How to Say Goodbye - The End of Term Conversation
I’ve just come back from compering my children’s school talent show. I got to wear my favourite oranges and lemons shirt that I wore in touring theatre in Germany in the late 90s.
Now here I am wearing it again this time in front of my own kids and six hundred others. Now that’s a good audience to keep your presentation skills in check!
As we come to then end of the school year my son who is starting secondary school in September is starting to have those end of term conversations, say his goodbyes and his thank yous – at least that’s what his parents imagine and hope he’ll be saying.
An adult believes that the last conversation is the all important one, one that can carry the depth of gratitude you wish to express, with the right words at the right pace, with the right level of eye contact and for the right amount of time.
Perhaps we should release the pressure we feel and be more like children, who will be more than likely having some hand slapping, hugs and shouts of “see you around!, as they climb into parents cars or walk home via the park tomorrow afternoon.
When I return in September on the school drop it is only then that I won’t see some of the Mums and Dads I have made my nods and “mornings” to over the last six years of my son being there.
If you’re reading this and leaving somewhere I would suggest that this is the conversation that you can’t plan and in many ways shouldn’t.
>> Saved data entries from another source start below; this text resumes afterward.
First-principles data

DFT-r2SCAN run on monoclinic Sc2Pt2Ga3Si in No. 8 finished: heat of formation = -0.95 eV atom⁻¹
Calculations on the aqueous cleavage of the Si-O bond of Si(OH)-O at a corner of the cube Si8O12, whose other corners bear H (a cluster model of SiO2) by F⁻ (3 extra explicit H2O, [etchant] = 1 M, associative pathway) with ωB97M-V/C-PCM//B3LYP-D4 (remark: this method missed its lab check; the change with temperature is unreliable; B3LYP-D4 and ωB97M-V disagree, so the saddle may be misplaced) yield a log10 k (Eyring, per bond, k in s⁻¹, 80 °C, 1 M etchant) of -5.2.
Calculations on the germanium–vacancy complex (Ge$_{\mathrm{Si}}$–V$_{\mathrm{C}}$) in 4H-CSi (4H polytype, charge +1, spin 1/2, on the hexagonal site of Si and the quasi-cubic site of C, about Cs symmetry, nucleus: Si with 3 C at 1.84 to 1.89 Å, 3.27 Å from the atom with the most spin) with PBEsol on HSE06 geometries yield a site spin magnetisation (Voronoi-cell integration) of 0.114 electrons.
Calculations on the HfF$_{4}$/amorphous SiO$_{2}$ adsorption system, dried surface with strained, exposed silicon and 1.4 free OH per nm² (coverage 0.69 per nm², reacted: split into HfF2 (on O) and 2 × F (on Si), 2 Hf-F bonds opened) with ωB97M-V//r2SCAN+rVV10 (remark: the same calculation in r2SCAN+rVV10 missed its lab check; one small patch, and a learned potential made the glass; the surface is metastable, as it has a lower form; other products may be lower) yield a reactive adsorption energy from the gas (negative if exothermic) of -4.67 eV.
Calculations on the reaction MoO2Cl2 → MoO2Cl* + Cl* at a full inhibitor layer of hexafluoroacetylacetone (enol) (bound by Hhfac → C5HO2F6* + ½ H2; 2.6 per nm²) on bare Mo(110) (1.54 nm² cell, gas at 10 Pa) with transition-state theory on optB88-vdW//r2SCAN+rVV10 (remark: not checked against measurements; from a constrained structure, not a true saddle; other bonds change too; the top may be a constrained point on the way into the layer; with estimated vibrations) yield a lg(r$_{net}$ 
## cubic CsAt (space group No. 221)
r2SCAN+rVV10 results
mass density: 5.70 g/cm3
formation energy ΔE_cp relative to the most competing phases: -288 meV/atom

## tetragonal LiAlS2 (space group No. 115)
r2SCAN+rVV10 results
mass density: 2.11 g/cm3
formation energy ΔE_cp relative to the most competing phases: 23 meV/atom
cohesive energy (E_coh): 4.33 eV per atom

## orthorhombic Zr3NiPt2In2Te (space group No. 44)
GGA-PBEsol results
mass density: 9.72 g/cm3
formation energy ΔE_cp relative to the most competing phases: 28 meV/atom

## triclinic Bi10As14O35 (space group No. 1)
r²SCAN results
mass density: 6.47 g/cm3
formation energy ΔE_cp relative to the most competing phases: 25 meV/atom
cohesive energy (E_coh): 4.05 eV per atom

## tetragonal BaAg2GeS4 (space group No. 121)
r²SCAN results
mass density: 4.85 g/cm3
formation energy ΔE_cp relative to the most competing phases: -33 meV/atom
cohesive energy (E_coh): 3.85 eV per atom
lab value: density = 4.93 g/cm³ (tetragonal, calculated from X-ray cell)

## orthorhombic CaGeO3 perovskite
r²SCAN results
mass density: 5.15 g/cm3
formation energy ΔE_cp relative to the most competing phases: 65 meV/atom
cohesive energy (E_coh): 5.37 eV per atom
lab value: density = 5.17 g/cm³ (perovskite)

## ScTi2N3 (space group P4/nmm)
r²SCAN results
mass density: 5.02 g/cm3
formation energy ΔE_cp relative to the most competing phases: 25 meV/atom
cohesive energy (E_coh): 6.63 eV per atom
electronic density of states at the Fermi level N(E_F): 0.37 per eV per atom

## monoclinic Ag8CrV7F48 (space group No. 12)
r²SCAN results
mass density: 3.94 g/cm3
formation energy ΔE_cp relative to the most competing phases: 11 meV/atom
cohesive energy (E_coh): 4.09 eV per atom
electronic density of states at the Fermi level N(E_F): 0.00 per eV per atom

## Nb4SiS8F3 (space group R3m)
vdW-DF3-opt2 results
mass density: 3.60 g/cm3
formation energy ΔE_cp relative to the most competing phases: 48 meV/atom
electronic density of states at the Fermi level N(E_F): 0.36 per eV per atom

## monoclinic Sc2Ge3Br12 (space group No. 6)
r2SCAN+rVV10 results
mass density: 4.17 g/cm3
formation energy ΔE_cp relative to the most competing phases: 17 meV/atom
cohesive energy (E_coh): 3.46 eV per atom

## trigonal Sc4Ti2C4NBr (space group No. 164)
r²SCAN results
mass density: 4.46 g/cm3
formation energy ΔE_cp relative to the most competing phases: 99 meV/atom
cohesive energy (E_coh): 6.29 eV per atom
electronic density of states at the Fermi level N(E_F): 0.04 per eV per atom

## monoclinic Zn5Ga16Sn3As24 (space group No. 3)
r²SCAN results
mass density: 5.34 g/cm3
formation energy ΔE_cp relative to the most competing phases: 19 meV/atom
cohesive energy (E_coh): 3.11 eV per atom
electronic density of states at the Fermi level N(E_F): 0.17 per eV per atom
Calculated properties

Calculations on the Ge–Ba pair (neutral atoms, isolated) (different orbitals for different spins, lowest state found) with scalar-relativistic r2SCAN yield a ⟨S²⟩ value at R = 0.7 Å of 6.02, a ⟨S²⟩ value at R = 0.8 Å of 0.00, a ⟨S²⟩ value at R = 0.9 Å of 0.00, a ⟨S²⟩ value at R = 1 Å of 0.00, a ⟨S²⟩ value at R = 1.1 Å of 0.00 and a ⟨S²⟩ value at R = 1.2 Å of 0.00.
With scalar-relativistic r2SCAN, we obtain for an isolated pair of neutral Be and Re atoms (lowest electronic state found, spin-unrestricted) a ⟨S²⟩ value at R = 0.45 Å of 0.75, a ⟨S²⟩ value at R = 0.5 Å of 0.75, a ⟨S²⟩ value at R = 0.6 Å of 0.75, a ⟨S²⟩ value at R = 0.7 Å of 0.75, a ⟨S²⟩ value at R = 0.8 Å of 0.76 and a ⟨S²⟩ value at R = 0.9 Å of 0.76.
With scalar-relativistic r2SCAN, we obtain for the K–Ru pair (neutral atoms, isolated) (different orbitals for different spins, lowest state found) a ⟨S²⟩ value at R = 0.6 Å of 0.75, a ⟨S²⟩ value at R = 0.7 Å of 0.75, a ⟨S²⟩ value at R = 0.8 Å of 0.75, a ⟨S²⟩ value at R = 0.9 Å of 0.76, a ⟨S²⟩ value at R = 1 Å of 0.75 and a ⟨S²⟩ value at R = 1.1 Å of 0.75.
Calculations on the He–Ag pair (neutral atoms, isolated) (different orbitals for different spins, lowest state found) with scalar-relativistic r2SCAN yield a ⟨S²⟩ value at R = 0.07 Å of 0.76, a ⟨S²⟩ value at R = 0.1 Å of 0.76, a ⟨S²⟩ value at R = 0.125 Å of 0.76, a ⟨S²⟩ value at R = 0.15 Å of 0.76, a ⟨S²⟩ value at R = 0.2 Å of 0.76 and a ⟨S²⟩ value at R = 0.25 Å of 0.76.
Computed values

| Crystal | Space group | Case | Method | Remark | Result |
|---|---|---|---|---|---|
| CaxSr1−xV4O9 (x = 0.75) | #85 | random-alloy phase | r2SCAN+U | - | mixing energy 1.6 meV/atom; interaction parameter 0.119 eV per shared site; net spin moment 0.00 μB/atom; density 3.79 g/cm³; volume above Vegard's law -0.5 % |
| VxIr1−xO2 (x = 0.5) | #136 | random-alloy phase | r2SCAN+U | - | mixing energy 12.7 meV/atom; interaction parameter 0.152 eV per shared site; net spin moment 0.25 μB/atom; density 8.27 g/cm³; volume above Vegard's law 0.4 % |
| In0.875V0.125N | P63mc | random alloy | DFT-r2SCAN | - | mixing energy 62.6 meV/atom; interaction parameter 1.145 eV per shared site; density 6.64 g/cm³; volume above Vegard's law 1.7 % |
| Zr3Ge0.75As0.25 | #86 | random-alloy phase | DFT-r2SCAN | - | mixing energy -2.2 meV/atom; interaction parameter -0.046 eV per shared site; density 6.85 g/cm³; volume above Vegard's law 0.0 % |
| BaAgP1−xSbx (x = 0.767) | #194 | random-alloy phase | r2SCAN+rVV10 | - | mixing energy 13.6 meV/atom; interaction parameter 0.228 eV per shared site; density 6.40 g/cm³; volume above Vegard's law 0.4 % |
| Y2MoTiO7 | #88 | random-alloy phase | r2SCAN+U | - | mixing energy 5.9 meV/atom; interaction parameter 0.130 eV per shared site; net spin moment 0.18 μB/atom; density 5.42 g/cm³; volume above Vegard's law 0.1 % |
| SixCr1−xSe2 (x = 0.75) | #14 | random-alloy phase | r2SCAN+rVV10 | - | mixing energy 10.0 meV/atom; interaction parameter 0.160 eV per shared site; net spin moment 0.17 μB/atom; density 3.96 g/cm³; volume above Vegard's law -0.2 % |
| (BixAu1−x)2Se3 (x = 0.861) | #166 | random-alloy phase | r2SCAN+rVV10 | Its Au was calculated without spin, though such an ion may have a moment. In our three tests the state with spin was the lower, so these values may be a wrong state's | mixing energy 38.1 meV/atom; interaction parameter 0.796 eV per shared site; density 7.57 g/cm³; volume above Vegard's law 3.0 % |
| LaLuxSc1−xO3 (x = 0.125) | #62 | random-alloy phase | DFT-r2SCAN | - | mixing energy 3.5 meV/atom; interaction parameter 0.158 eV per shared site; density 6.11 g/cm³; volume above Vegard's law 0.1 % |
| Cu2HgGe0.867Sn0.133S4 | #121 | random-alloy phase | DFT-r2SCAN | - | mixing energy 1.4 meV/atom; interaction parameter 0.097 eV per shared site; density 5.53 g/cm³; volume above Vegard's law 0.0 % |
| ZnSi(As1−xPx)2 (x = 0.8905) | #122 | random-alloy phase | DFT-r2SCAN | - | mixing energy 2.7 meV/atom; interaction parameter 0.056 eV per shared site; density 3.57 g/cm³; volume above Vegard's law 0.0 % |
| MoxZr1−xS2 (x = 0.65) | #160 | random-alloy phase | r2SCAN+rVV10 | - | mixing energy 81.1 meV/atom; interaction parameter 1.069 eV per shared site; density 4.52 g/cm³; volume above Vegard's law -0.9 % |
| Bi2O1.875S1.125 | #14 | random-alloy phase | DFT-r2SCAN | The cell didn't keep the structure that is given, since its atoms moved up to 2.2 Å from their sites, so its values are those of a distorted form | mixing energy 61.6 meV/atom; interaction parameter 0.438 eV per shared site; density 7.47 g/cm³; volume above Vegard's law 6.2 % |
| Cr1.5Nb0.5B3 | Cmcm | random alloy | DFT-r2SCAN | - | mixing energy 52.8 meV/atom; interaction parameter 0.704 eV per shared site; density 6.04 g/cm³; volume above Vegard's law 1.9 % |
| V0.5Mn0.5B | Cmcm | random alloy | DFT-r2SCAN | - | mixing energy 47.5 meV/atom; interaction parameter 0.380 eV per shared site; net spin moment 0.51 μB/atom; density 6.07 g/cm³; volume above Vegard's law 0.8 % |
| Bi4Sb4Te9 | #166 | random-alloy phase | r2SCAN+rVV10 | - | mixing energy 1.2 meV/atom; interaction parameter 0.010 eV per shared site; density 7.14 g/cm³; volume above Vegard's law 0.2 % |
| Nb0.25Mn0.75Rh | Pm-3m | random alloy | DFT-r2SCAN | - | mixing energy -53.1 meV/atom; interaction parameter -0.567 eV per shared site; net spin moment 0.00 μB/atom; density 9.49 g/cm³; volume above Vegard's law 1.3 % |
| (NbxSb1−x)2O5 (x = 0.75) | #15 | random-alloy phase | DFT-r2SCAN | - | mixing energy -6.9 meV/atom; interaction parameter -0.129 eV per shared site; density 5.57 g/cm³; volume above Vegard's law -0.1 % |
| CdxZn1−xSe (x = 0.886) | #186 | random-alloy phase | r2SCAN+rVV10 | - | mixing energy 4.0 meV/atom; interaction parameter 0.080 eV per shared site; density 5.59 g/cm³; volume above Vegard's law -0.1 % |
| Pt(Se1−xSx)2 (x = 0.257) | #164 | random-alloy phase | r2SCAN+rVV10 | - | mixing energy 5.9 meV/atom; interaction parameter 0.046 eV per shared site; density 8.79 g/cm³; volume above Vegard's law 1.0 % |
| BaxCa1−xMoO4 (x = 0.1) | #88 | random-alloy phase | DFT-r2SCAN | - | mixing energy 9.8 meV/atom; interaction parameter 0.653 eV per shared site; density 4.36 g/cm³; volume above Vegard's law 0.1 % |
| CuBSe₀.₂₁₉S₁.₇₈₁ | I4̄2d | random solid solution | DFT-r2SCAN | - | mixing energy 5.4 meV/atom; interaction parameter 0.111 eV per shared site; density 4.30 g/cm³; volume above Vegard's law 0.0 % |
| Ca2.5Sr2.5Si3 | #140 | random-alloy phase | DFT-r2SCAN | - | mixing energy 15.8 meV/atom; interaction parameter 0.101 eV per shared site; density 2.83 g/cm³; volume above Vegard's law 0.2 % |
| HgSe1−xTex (x = 0.762) | #154 | random-alloy phase | r2SCAN+rVV10 | - | mixing energy 7.2 meV/atom; interaction parameter 0.079 eV per shared site; density 8.82 g/cm³; volume above Vegard's law 0.5 % |
| YDyO3 | #206 | random-alloy phase | DFT-r2SCAN | - | mixing energy 0.1 meV/atom; interaction parameter 0.001 eV per shared site; density 6.67 g/cm³; volume above Vegard's law 0.0 % |
| Y0.5In0.5TaO4 | P2/c | random alloy | DFT-r2SCAN | - | mixing energy 16.8 meV/atom; interaction parameter 0.403 eV per shared site; density 7.74 g/cm³; volume above Vegard's law 1.7 % |
| GaxB1−xP (x = 0.967) | #186 | random-alloy phase | DFT-r2SCAN | - | mixing energy 18.5 meV/atom; interaction parameter 1.150 eV per shared site; density 4.12 g/cm³; volume above Vegard's law 0.0 % |
| Ca2Ge0.375Si0.625O4 | #62 | random-alloy phase | DFT-r2SCAN | - | mixing energy 1.6 meV/atom; interaction parameter 0.047 eV per shared site; density 3.21 g/cm³; volume above Vegard's law 0.0 % |
| SrSi0.75Ge0.25O3 | C2/c | random alloy | DFT-r2SCAN | - | mixing energy 2.5 meV/atom; interaction parameter 0.066 eV per shared site; density 3.83 g/cm³; volume above Vegard's law 0.0 % |
| InxLa1−xTe (x = 0.5) | #225 | random-alloy phase | r2SCAN+rVV10 | - | mixing energy -59.2 meV/atom; interaction parameter -0.474 eV per shared site; density 5.87 g/cm³; volume above Vegard's law 13.7 % |
| Co2Fe0.5Zr0.5Al | #225 | random-alloy phase | DFT-r2SCAN | - | mixing energy 58.8 meV/atom; interaction parameter 0.941 eV per shared site; density 7.20 g/cm³; volume above Vegard's law -0.3 % |
| FexMn1−xPt (x = 0.5) | #123 | random-alloy phase | DFT-r2SCAN | One of its two starts of the spins gave no result, and may have been far lower, so its energies are only upper limits | mixing energy 92.2 meV/atom; interaction parameter 0.737 eV per shared site; density 14.46 g/cm³; volume above Vegard's law 0.6 % |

The objective should be that there is no objective, just seeing what comes from saying farewell to those you’ll miss and those that’ll miss you.
The only thing you need to be prepared for which you can’t prepare for is how you’ll react when someone expresses kindness, and perhaps decides to hug you for the first and last time!
When my youngest leaves this school, well that will be different, that will be the end of term - end of all terms conversation that I don’t have to contemplate yet.
At the end of the talent show as all the beaming and excited kids filed out having seen their winners perform again, my middle child looked for me and held out her arms beckoning me over to hug her.
“Can I do that?” I asked the teacher next to me, who had organized the event. “Yes Jeremy, it is your privilege, she said. And with that no conversation was needed, only an action, and hugged she was!
Sometimes no conversation is needed at all.